Interpretation of critical points (or sonic points) in fluid flows In the study of transonic flows in astrophysics, we come across critical points (also known as sonic points) where the fluid velocity equals the velocity of sound. Across such critical points, a subsonic flow becomes supersonic. But I couldn't understand the physical significance of these critical points.
I came across this paper where the authors says that the slopes of trajectories becomes indeterminate at the critical points for a system of coupled first-order equations in an autonomous system.
I am actually studying spherical Bondi flow where we find the critical point as follows:
The velocity gradient of the flow is given by $$\frac{dv}{dr}=\frac{\frac{1}{r^2}-\frac{2a^2}{r}}{\frac{a^2}{r}-v}$$ where $v$ is the flow velocity and $a$ is the velocity of sound. At the critical point, both the numerator and denominator vanishes and we obtain the critical point conditions as follows: $$v_c=a_c $$and$$r_c=\frac{1}{2a_c^2}$$
My questions are


*

*What is the significance of the critical points in the mathematical sense i.e., considering a set of coupled first-order equations?

*The flow velocity equals the velocity of sound at the critical point. Is this a mere coincidence or is there some deep physical reason behind this?

 A: *

*Critical point has many meanings unfortunately.  Mathematically, its definition is "derivatives (of the solution of a PDE) are zero".   But we use the term also for several other "important points", like the critical point if water, the temperature at which magnetization start, or for the most difficult part of a mountain climb.
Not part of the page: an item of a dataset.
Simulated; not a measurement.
{"formula": "CaV2O6", "space_group": "C2/m", "property": "vacancy", "of": {"defect": "Ca vacancy", "charge": 0}, "method": {"name": "r²SCAN supercell, relaxed in a fixed cell", "program": "dft", "known_error": "In 25 pure metals the vacancy's energy was 0.3 eV from the measured one on average and up to 1.1 eV off, and five vacancies other than O's in compounds with a gap were 0.2 to 1.1 eV too low; no alloy or metallic compound was checked, and of magnetic compounds only two oxides, whose O vacancies were 0.3 and 0.9 eV too high."}, "notes": ["It is in a supercell of 72 atoms that repeats every 10.2 Å.", "In the compound the chemical potential of Ca is at most its element's, and wherever it is lower, the vacancy costs less by as much.", "Only the neutral defect was calculated, though in a crystal with a gap a charged one may cost less.", "The remaining notes are on the crystal's structure and ground state.", "In our tests on thirteen oxides of pentavalent V, the gap in r²SCAN was from 13% narrower than the measured one to 30% wider, and more often wider."], "caution": "Some of these results are doubtful; see the notes after them.", "values": {"formation_energy_with_its_atom_put_in_its_element_eV": 11.45, "element_as": "fcc Ca (space group Fm-3m)", "change_of_net_moment_muB": 0.0}, "structure": {"cell": {"a": 10.114, "b": 3.636, "c": 7.131, "beta": 103.5}, "sites": [["Ca", "2a", 0, 0, 0], ["V", "4i", 0.2362, 0, 0.6712], ["O", "4i", 0.0902, 0, 0.7284], ["O", "4i", 0.246, 0, 0.3964], ["O", "4i", 0.3601, 0, 0.874]], "relaxed_in": "r²SCAN", "starting_structure": "a calculated one from the Materials Project"}, "ground_state": {"method": "r²SCAN", "program": "dft", "energy_above_hull_meV_per_atom": 0, "magnetic_order": "none"}, "notes_on_the_results": {"notes": ["With no atom moved, it would take 12.58 eV in a run without spin, and perhaps far less with spin.", "Relaxing moves the nearest atoms: 6 O by between 0.45 Å inwards and 0.36 Å outwards. That counts only the distance from the site, and the whole move is up to 1.45 Å. The distances that shorten by 0.4 Å or more, to under 3.6 Å, are 1 O–O from 3.31 to 1.39 Å, 1 O–V from 3.95 to 2.77 Å, 1 O–V from 4.74 to 3.02 Å, 1 O–O from 3.31 to 2.89 Å, 1 O–O from 4.81 to 3.34 Å and 1 O–O from 4.14 to 3.51 Å. One further O atom moves by 1.2 Å.", "The crystal's gap in r²SCAN is 3.20 eV, and the vacancy leaves 2.0 electrons in it, about 0.3 eV above the valence band, and 2.0 empty states in it, about 2.4 eV above the valence band, and 2.0 empty states in it, about 2.9 eV above the valence band. Further empty levels lie down to about 0.1 eV under the conduction band, and further filled levels lie up to about 0.2 eV above the valence band.", "A learned potential (PET-OMat) gave DFT its first guess, and found no other low minimum by pushing the atoms around this vacancy. Four further starting structures for DFT had a new bond between two of the vacancy's anions. One of those gave the lowest form. Also relaxed: the same site from its first guess, 0.57 eV higher (its largest move is O's 0.21 Å); the same site from a starting structure with bonded anions, 0.67 eV higher (its largest move is O's 0.85 Å and its shortest new contact is O–O at 1.41 Å); the same site from a starting structure with bonded anions, 0.76 eV higher (its largest move is O's 1.29 Å and its shortest new contact is O–O at 1.39 Å); the same site from a starting structure with bonded anions, 0.85 eV higher."]}, "run_times": {"this_property": ["The learned potential PET-OMat, relaxations of a supercell with a vacancy (71 atoms, 1 defect position): 3.0 min on 16 vCPUs (AMD EPYC).", "r²SCAN relaxation in a fixed cell, 7 runs (9 k-points): from 29 s (71 atoms, 5 steps) to 1.8 min (71 atoms, spin-polarised, 9 steps) on 16 vCPUs (AMD EPYC), summing to 8.0 min.", "r²SCAN single point, 15 runs (71 atoms): from 12 s (9 k-points) to 72 s (9 k-points, spin-polarised) on 16 vCPUs (AMD EPYC), summing to 11 min.", "r²SCAN single point, 2 runs (9 atoms): 7 s (144 k-points) and 11 s (72 k-points) on 4 vCPUs (AMD EPYC).", "Together these used 5.9 vCPU-hours.", "Its runs, timed or not, include those on the perfect crystal, but not any shared ones behind its element's energy."]}}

The paper you cite uses the mathematical definition, and analyzes points of zero speed (critical) in two or three dimensional fluid flow. The flow is solution of (non-linear) coupled differential equation. Where those zero-point are, depends on the boundary conditions, not on the differential equations themselves.  In fluid dynamics, typically we can write the differential equations, but we are not able to find the exact solution. Thus we resort in looking at those zero points, Taylor expand around them, to gain some understanding on how the solution could look like.


*The critical point on the Bondi flow is not a zero speed point like the paper; it is just a "special point" that has been named "critical" because it is important. The flow is spherically symmetric, so we have chances to find a solution. Our "critical" point a spherical surface of radius $r_c$.  We may encounter other "true" critical points with zero radial speed, depending on the dynamics.


Its physical interpretation: the speed of sound is very important in fluids, it is the speed at which signals and force propagate. In case of the Bondi flow, when the speed of the accreting gas is lower than $v_c$, pressure waves can travel "counter-current" and influence the external flow.
Passed $v_c$, inside $r_c$, the inward flow is so fast that no fluid pressure wave / force manage to travel outside, since it travels slower than the medium itself! So all fluid dynamics of the star is confined inside this radius now. It is a similar principle as the black hole, its "event horizon" for light waves being equivalent to the Bondi "critical point" for sound waves.